In current academic parlance, particularly in the humanities and cultural studies, spatiality is an increasingly used but ill-defined foundational term. Spatiality can be defined as any property relating to or occupying space. The flexibility of the concept, as both a noun and an adjective, can be seen in its various uses—to refer to a quality of material space, to call on the power of spatial metaphors, and (at times) to imply that material space and spatial metaphors increasingly are the same. The term spatiality, then, can refer to actual material space and jurisdiction, virtual space, assumptions about the nature of space, and the ways in which everyday experiences of space undermine these same assumptions. The term refers to material spaces and spatial metaphors, often at the same time. Therefore, spatiality, like globalization or hegemony, is an analytical term increasingly made to bear the weight of a substantive term such as space itself. Of particular importance is the rise of the term's popularity at the very moment that networked information technologies, such as the Web and other new media (e.g., virtual reality), give rise to a belief in a parallel or virtual space produced by and dependent on these technologies and the experiences of their users. Authors writing about these technologies have claimed that electronic networks increasingly serve as the organizing concept for the spaces of everyday life.

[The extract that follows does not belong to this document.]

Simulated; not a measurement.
{"formula": "La2Ti2O7", "space_group": "Cmc2_1", "property": "vacancy", "of": {"defect": "O vacancy", "site": ["O", "4a", 0, 0.383, 0.8091], "charge": 0}, "method": {"name": "r²SCAN supercell, relaxed in a fixed cell", "program": "dft", "known_error": "In 25 pure metals the vacancy's energy was 0.3 eV from the measured one on average and up to 1.1 eV off, and O's in twelve oxides 0.8 eV and up to 1.9; no alloy or metallic compound was checked, and of magnetic compounds only two oxides, whose O vacancies were 0.3 and 0.9 eV too high."}, "notes": ["It is in a supercell of 132 atoms that repeats every 11.2 Å.", "In the compound the chemical potential of O is at most its element's, and wherever it is lower, the vacancy costs less by as much.", "Only the neutral defect was calculated, though in a crystal with a gap a charged one may cost less.", "An element's sites are numbered in the order in which the structure lists them.", "The remaining notes are on the crystal's structure and ground state.", "A real form can lie above another if it is made at high pressure or temperature. DFT can also misrank two forms, as r²SCAN puts rutile above anatase, and hcp Co above bcc.", "In a wide-gap oxide of Ti, V, Nb, Ta, Mo or W, the gap in r²SCAN is typically 0 to 15% below the measured edge of absorption, by our tests."], "caution": "The crystal's structure or ground state is in some doubt; see the notes after the results.", "values": {"formation_energy_with_its_atom_put_in_its_element_eV": 5.66, "the_same_with_no_atom_moved_eV": 6.31, "element_as": "O₂ molecules", "change_of_net_moment_muB": null}, "structure": {"cell": {"a": 3.908, "b": 25.593, "c": 5.582}, "sites": [["La", "4a", 0, 0.0525, 0], ["La", "4a", 0, 0.2022, 0.417], ["Ti", "4a", 0, 0.337, 0.4581], ["Ti", "4a", 0, 0.4392, 0.9973], ["O", "4a", 0, 0.0497, 0.5272], ["O", "4a", 0, 0.1535, 1], ["O", "4a", 0, 0.2805, 0.6734], ["O", "4a", 0, 0.2976, 0.1935], ["O", "4a", 0, 0.383, 0.8091], ["O", "4a", 0, 0.4077, 0.3168], ["O", "4a", 0, 0.4889, 0.7371]], "relaxed_in": "r²SCAN", "starting_structure": "a calculated one from the Materials Project"}, "ground_state": {"method": "r²SCAN", "program": "dft", "energy_above_hull_meV_per_atom": 7, "magnetic_order": "none"}, "notes_on_the_results": {"notes": ["Of the sites that DFT relaxed, the cheapest is O5.", "Relaxing moves the nearest atom, Ti, by 0.38 Å outwards. The distances that shorten by 0.4 Å or more, to under 3.6 Å, are 1 O–Ti from 2.28 to 1.83 Å, 2 La–O from 3.48 to 3.05 Å, 1 La–O from 3.95 to 3.46 Å, 1 O–O from 3.91 to 3.30 Å and 4 O–O from 3.95 to 3.48 Å.", "It has a moment of 1.38 μB. This cell's electrons don't divide between the spins in whole numbers, as a lone defect's would, so its moment is unsure. The crystal's gap in r²SCAN is 3.29 eV, and the vacancy leaves 2.0 electrons in levels about 0.1 eV under the conduction band. In so small a cell, the vacancy's energy can lie 0.5 eV from a lone one's.", "A learned potential (PET-OMat) gave DFT its first guesses, and found no other low minimum by pushing the atoms around this vacancy. Also relaxed: O7 from the undistorted crystal, 0.19 eV higher (its largest move is O's 0.42 Å and its highest filled level lies about 3.1 eV above the valence band); O7 from its first guess, 0.27 eV higher (its largest move is O's 0.71 Å, its shortest new contact is La–O at 2.57 Å and its highest filled level lies about 3.3 eV above the valence band); O2, 0.28 eV higher (its largest move is O's 0.29 Å, its shortest new contact is La–O at 3.08 Å and its highest filled level lies about 3.1 eV above the valence band); O3 from the undistorted crystal, 0.34 eV higher; O1, 0.34 eV higher; O4 from its first guess, 0.38 eV higher; O3 from its first guess, 0.44 eV higher; O5 from the undistorted crystal, 0.50 eV higher; O6 from the undistorted crystal, 0.60 eV higher; O4 from the undistorted crystal, 0.76 eV higher; O6 from its first guess, 0.91 eV higher.", "The remaining notes are on the crystal's structure and ground state.", "The crystal lies 7 meV per atom above another structure of this formula, a measured one (COD 1001022) in space group P2_1."]}, "run_times": {"this_property": ["The learned potential PET-OMat, relaxations of a supercell with a vacancy (131 atoms, 7 defect positions): 5.5 min on 16 vCPUs (AMD EPYC).", "r²SCAN relaxation in a fixed cell, 23 runs (6 k-points): from 2.0 min (132 atoms, 8 steps) to 9.2 min (131 atoms, spin-polarised, 9 steps) on 16 vCPUs (AMD EPYC), summing to 96 min.", "r²SCAN single point, 45 runs: from 22 s (22 atoms, 96 k-points) to 5.5 min (131 atoms, 6 k-points, spin-polarised) on 16 vCPUs (AMD EPYC), summing to 2.3 h.", "r²SCAN single point (22 atoms, 36 k-points): 26 s on 4 vCPUs (AMD EPYC).", "Together these used 64 vCPU-hours.", "Its runs, timed or not, include those on the perfect crystal, but not any shared ones behind its element's energy."]}}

Applied to networks and their ability to link people globally, spatiality connotes the materiality of space in terms of virtual networks. For example, cyberspace has been argued to possess a quality of spatiality by virtue of its ability to convey to users experiences of immersion and interaction. When used to imply quality, spatiality conveys a sense of its own agency or even jurisdiction, an agency that operates to place an individual within a metaphorical space. The term, therefore, can also act as a metonymic bridge between metaphor and personal experience. Metaphors themselves are inherently spatial forms of written and verbal intellection. Spatiality, used metaphorically to suggest the spatial nature of electronic networks, also implies a spatial quantity that works to support claims that the virtual spaces such networks support are not much different from the material spaces of embodied everyday life.

In its meanings as both a quality of space and yet also of space itself, the term, with its allegorical ability to blur material and linguistic practices, may lead to an indistinction or blurring of meanings among metaphors of space, actual spaces, and their different but increasingly interpenetrating jurisdictions unless the writer or speaker is careful to note the specific contexts of use (i.e., the lived, the material, and the conceptual or any combination of these three) each time the term is employed. Although space and experience rely on one another for their meanings, an underconsidered use of the term spatiality introduces the potential to blur meaningful distinctions between the two. For example, spatiality, when used to promote the materiality of virtual space, relies on a widespread understanding that experiences of virtual space are real even though such experiences must necessarily rely on spatial metaphors to assist users in orienting themselves within networks. As in the case with any neologism, the wide array of assumed but potentially conflicting definitions that underlie the contemporary use of the term may lead to an ironic outcome where readers are at a loss to understand what is being argued or the limits to the argument.